The nature of the measured parameters.

An installed automated freshwater TriLux multi-parameters sensor monitoring system at the Loch Duart Salmon offshore aquaculture farms measures time series water quality parameters at a constant time interval everyday which can be denoted as \(\beta\), then \(n\) length time-series of the measured water quality parameters datasets is defined as (1);

$${S}_{i,n}=\left\{\left({X}_{i, 1},{T}_{1}\right),\left({X}_{i, 2},{T}_{2}\right), \ldots ,\left({X}_{i, n},{T}_{n}\right)\right\}$$
(1)

where \({X}_{i, l}\) represents the value of the measured \({i}^{th}\) time-series water quality factor by the automatic sensory monitoring system at time \({T}_{l}\) \(\left(1\le i\le \beta , 1\le l\le n\right)\), and at other given \({T}_{l}\), the time interval is constant at \(\Delta T=\left({T}_{l+1}-{T}_{l}\right)=10\) minutes.
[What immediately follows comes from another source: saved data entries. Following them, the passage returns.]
* Ca₂RuZn₃ (R3̄m): r2SCAN meta-GGA a 5.436 Å, c 13.07 Å
* YSc₆InN₈ (C2/m), C atom occupying a N lattice site (next to 4 Sc and 2 Y), 1 in 16: r2SCAN meta-GGA a 10.29 Å, unit-cell edge length b 4.568 Å, c 9.175 Å, mean distance between the dopant and its 6 nearest neighbours 2.340 Å, relative change in volume per atom 0.671 %
* AuSn₂Sb (R3m): DFT (PBEsol) a 4.143 Å, c 20.70 Å
* Li10Ga2SeS7 (Cm), close pair: HSE06 hybrid DFT a 12.56 Å, unit-cell edge length b 15.75 Å, c 9.295 Å, shortest Se···Se pair distance d_min 3.761 Å
* TaCo₄Ag (F4̄3m): DFT (PBEsol) a 6.628 Å
* Na₂CdGeO₄ (I4̄): r2SCAN meta-GGA a 5.131 Å, c 8.813 Å
* TiMoCo₆ (Pmm2): DFT (PBEsol) a 4.018 Å, unit-cell edge length b 5.024 Å, c 4.397 Å
* CsLi2H6N3 (Cmcm), P substituting for N (5-fold site), 1 in 12: r2SCAN meta-GGA a 8.942 Å, unit-cell edge length b 11.32 Å, c 5.429 Å, mean distance between the dopant and its 2 nearest neighbours 1.413 Å, relative change in volume per atom 5.836 %
* Nb₁₄MoRh (P4/mmm): r2SCAN meta-GGA a 6.528 Å, c 6.556 Å
* Y₂CdSe₄ (I4₁/amd), Sb atom occupying a Se lattice site, 1 in 16: DFT (PBEsol) a 8.211 Å, c 11.76 Å, mean distance between the dopant and its 4 nearest neighbours 2.957 Å, relative change in volume per atom 1.208 %
* ZrRuAl (P31m), Zn substituting for Al, 1 in 9: r2SCAN meta-GGA a 7.291 Å, c 3.314 Å, mean distance between the dopant and its 4 nearest neighbours 2.667 Å, relative change in volume per atom -0.236 %
* Heusler NbNi2Ga (Fm-3m), Hf substituting for Nb, 1 in 8: r2SCAN meta-GGA a 5.942 Å, mean distance between the dopant and its 8 nearest neighbours 2.621 Å, relative change in volume per atom 0.549 %
* Pt₄SSe₇ (P3m1), Br atom occupying a Se lattice site (site 1 of 7), 1 in 21: r2SCAN+D3(BJ) a 3.711 Å, c 20.93 Å, mean distance between the dopant and its 3 nearest neighbours 2.652 Å, relative change in volume per atom 0.279 %
* Sc5Ti3N8 (R-3m): r2SCAN meta-GGA a 6.193 Å, c 15.23 Å
* Sr₃Zn₈Ga₃ (P1̄): r2SCAN meta-GGA a 4.467 Å, unit-cell edge length b 8.389 Å, c 8.493 Å
* TaMo₃Se₇Te (P1), P atom occupying a Se lattice site (site 1 of 7), 1 in 14: r2SCAN+D3(BJ) a 3.381 Å, unit-cell edge length b 5.850 Å, c 13.33 Å, mean distance between the dopant and its 3 nearest neighbours 2.379 Å, relative change in volume per atom -0.722 %
* Nb4InC2P (P-6m2): r2SCAN meta-GGA a 3.250 Å, c 12.94 Å
* ScGa₄Al₃N₈ (Cm): r2SCAN meta-GGA a 11.70 Å, unit-cell edge length b 3.191 Å, c 11.06 Å
* Zr₅Te₄ (I4/m), Na atom occupying a Zr lattice site (12-fold site), 1 in 15: r2SCAN meta-GGA a 10.84 Å, c 3.926 Å, mean distance between the dopant and its 12 nearest neighbours 3.168 Å, relative change in volume per atom 0.726 %
* Ti3AlC (R-3m), Pb substituting for Ti, 1 in 21: r2SCAN meta-GGA a 5.944 Å, c 7.260 Å, mean distance between the dopant and its 2 nearest neighbours 2.323 Å, relative change in volume per atom 1.942 %
* Si₂Se, freestanding sheet: HSE06 hybrid DFT a 3.600 Å, unit-cell edge length b 3.923 Å, z_max − z_min of the atomic positions 6.983 Å
* Cr3Si-type V₃Ni: r2SCAN meta-GGA a 4.641 Å [experiment: a = 4.712 Å (Cr3Si type (A15))]
* Ru3Rh3Co (R3m): r2SCAN meta-GGA a 2.668 Å, c 45.46 Å, density 11.92 g/cc, mean nearest-neighbour distance 2.624 Å, shortest nearest-neighbor distance 2.565 Å
* Ga₄Al₂AsSb₅ (P1): r2SCAN meta-GGA a 6.067 Å, unit-cell edge length b 7.428 Å, c 8.578 Å
* Al₃PAs₂ (Pm), Te atom occupying a P lattice site (site 1 of 2), 1 in 8: r2SCAN meta-GGA a 6.909 Å, unit-cell edge length b 3.981 Å, c 9.745 Å, mean distance between the dopant and its 4 nearest neighbours 2.686 Å, relative change in volume per atom 1.211 %
* TiNb₂Ge₆ (C222): r2SCAN meta-GGA a 4.948 Å, unit-cell edge length b 8.594 Å, c 6.780 Å, density 7.712 g/cc, mean nearest-neighbour distance 2.662 Å, avg. distance from Ge to its 10 NNs 2.785 Å
* Ni₂AuCu (P4mm), Pt atom occupying a Ni lattice site (12-fold site), 1 in 16: r2SCAN meta-GGA a 2.729 Å, c 6.857 Å, mean distance between the dopant and its 12 nearest neighbours 2.595 Å, relative change in volume per atom 1.528 %
* Si₆C (I4̄m2), Ge atom occupying a Si lattice site (site 4 of 7), 4.17% Ge: r2SCAN meta-GGA a 3.634 Å, c 35.98 Å, mean distance between the dopant and its 4 nearest neighbours 2.333 Å, relative change in volume per atom 0.337 %
* HfTa2AlC2 (P63/mmc): r2SCAN meta-GGA a 3.146 Å, c 19.19 Å
* Ca₂Au₉Sn (C2/m), Pd atom occupying an Au lattice site (6-fold site), 1 in 27: r2SCAN meta-GGA a 9.700 Å, unit-cell edge length b 5.597 Å, c 9.692 Å, mean distance between the dopant and its 6 nearest neighbours 2.716 Å, relative change in volume per atom -0.501 %
* chalcopyrite CuInS2 (I-42d), Ge substituting for Cu, 1 in 8: r2SCAN meta-GGA a 5.580 Å, c 11.32 Å, mean distance between the dopant and its 4 nearest neighbours 2.615 Å, relative change in volume per atom 3.885 %
* Mg₃BN₃ (P6₃/mmc), Ge atom occupying a B lattice site, 16.7% Ge: r2SCAN meta-GGA a 3.543 Å, c 16.25 Å, mean distance between the dopant and its 2 nearest neighbours 1.764 Å, relative change in volume per atom 2.087 %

Therefore, if the original value \({X}_{i, l}\) is missing, its estimated value \({\widehat{X}}_{i, l}\) can be obtained with the problem of minimum which is given as \(\left|{\widehat{X}}_{i, l}-{X}_{i, l}\right|\) changed into the missing value estimation problem. Based on the measured data \({X}_{i, x}\) and \({X}_{i, y}\) at time \({T}_{i, x}\) and \({T}_{i, y}\), respectively, the linear imputation function \(L\left(t\right)\) could be formulated for the time series water quality parameters sensor monitoring system as:

$$L\left(t\right)={X}_{i, x}+\left(\frac{{X}_{i, x}-{X}_{i, y}}{{T}_{i, x}-{T}_{i, y}}\right)\cdot \left(t-{T}_{i, x}\right).$$
(2)

For any missing time series water quality parameters data at any given moment, the linear interpolation algorithm firstly finds the two closest moments \({T}_{i, x}\) and \({T}_{i, y}\) \(\left({T}_{i, x}<t<{T}_{i, y}\right)\), and estimates the lost data value at time \(\mathrm{t}\) with the help of the known measured data \({X}_{i, x}\) and \({X}_{i, y}\) of \({T}_{i, x}\) and \({T}_{i, y}\) moments based on Eq. (2), i.e., \({\widehat{X}}_{n}=L\left(t\right)\).

Data correlation analysis

This study applied the Pearson’s correlation coefficient technique to analyse the existing correlations between the TriLux multi-parameters sensor measured time series aquaculture water quality parameters such as Chlorophyll-a (470), Chlorophyll-a (530), Turbidity, and the Phytoplankton data count at the Loch Duart Salmon offshore aquaculture farms. To better understand the existing correlations between two variables, the Pearson’s correlation coefficient technique28 has been widely used as a data analysing technique, which is also described as the quotient of co-variance and standard deviation between two variables. The Pearson’s correlation coefficient system was used after cleaning and pre-processing the TriLux multi-parameters sensor measured time series water quality parameters, to analyse the existing correlations between the required parameters. Table 2 contains the correlations between the measured Chlorophyll-a (470), Chlorophyll-a (530), Turbidity, and the Phytoplankton data count obtained through data analysis and calculations for the months of May and June of 2020. Similarly, Fig. 6 shows the plotted correlations graphs of the measured Chlorophyll-a (470), Chlorophyll-a (530), Turbidity, and the Phytoplankton data count.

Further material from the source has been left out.